New Column: The Myth of “One Team” — What Global Project Managers Should Let Go First

“Let’s move forward as one team.”
It is not uncommon to hear phrases like this at the kickoff of a global project.
 

This expression became widely known as the slogan of the Japan national team during the Rugby World Cup 2019. Players from diverse backgrounds came together as a unified team and challenged some of the world’s strongest opponents, inspiring many with their performance.

 

However, applying this success story directly to global projects can be misleading.

 

The Japanese rugby team was able to function as “one team” because all the necessary conditions were in place:
a shared goal, a unified chain of command, clearly defined roles, and a system where everyone was evaluated by the same outcome.
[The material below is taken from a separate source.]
First-principles data

According to PBE, HfZr<sub>2</sub>CN<sub>2</sub> (space group P3m1, #156) (-2% biaxial strain in the (11-20) plane) has a density of states within about 0.2 eV of the Fermi energy of 0.284 states/eV per atom, a strain energy per atom of 16.57 meV/atom and an avg. in-plane stress (+ = tension) of -11.04 GPa.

In other words, their interests were fully aligned.

 

Now consider a global project.

 

Headquarters, local subsidiaries, and vendors each operate under different conditions. They report to different leadership, are evaluated against different KPIs, and prioritize different objectives. Headquarters may push for speed, local teams may emphasize operational stability, and vendors may focus on efficiency within contractual scope.

 

While they may appear to be on the same field, in reality, they are playing different games.

 

Under such circumstances, simply advocating for “one team” does not change reality.
 

Even if alignment appears to exist in meetings, actions on the ground will diverge according to each party’s evaluation criteria. Over time, these misalignments accumulate—eventually surfacing as delays or quality issues.

 

This is where many projects fail.

 

The assumption that “better relationships will solve problems” or “shared goals will naturally align behavior” may hold true in domestic contexts, but it rarely works in global environments. The issue is not people—it is structure.

 

So what should be done?

 

The first step is to accept the reality that the team is inherently fragmented. From there, projects must be designed with differing interests in mind.

 

A critical element is aligning evaluation criteria—what we might call incentive alignment.
 

People act according to how they are measured. If headquarters is evaluated on release timelines while local teams are measured on operational stability, no amount of shared messaging will truly align behavior. This is not a matter of mindset, but of structure.

 

Therefore, projects must be designed so that the “right actions” are naturally selected.

 

For example, teams can be evaluated on both release speed and early-stage defect rates as shared KPIs. Alternatively, trade-offs—such as accepting a certain level of risk in exchange for speed—should be made explicit. Most importantly, decision-making authority and priorities must be clearly defined.

 

Returning to the rugby example, the team functioned not because of spirit alone, but because of its structure.
 

All players were evaluated by the same score, enabling both forwards and backs to act beyond their individual roles for the benefit of the team. If each position had been evaluated differently, the team would not have held together.

 

The same applies to global projects.
What matters is not harmony, but a structure that works.

 

Equally important is not avoiding conflict. 

 

In rugby, intense physical contact is an essential part of the game. It cannot be avoided. Similarly, when organizations with differing interests work together, conflict is inevitable. Suppressing it is what creates risk. Instead, conflicts should be surfaced early and used to drive clear decision-making.

 

In global projects, “one team” is not an ideal—it can often be a risk.

 

What is required is not unity, but a functional structure.

 

The role of a project manager is not to unify people under a single banner. It is to design mechanisms that enable effective decision-making among organizations with differing interests.

 

A team does not form naturally.
It only functions when it is deliberately designed.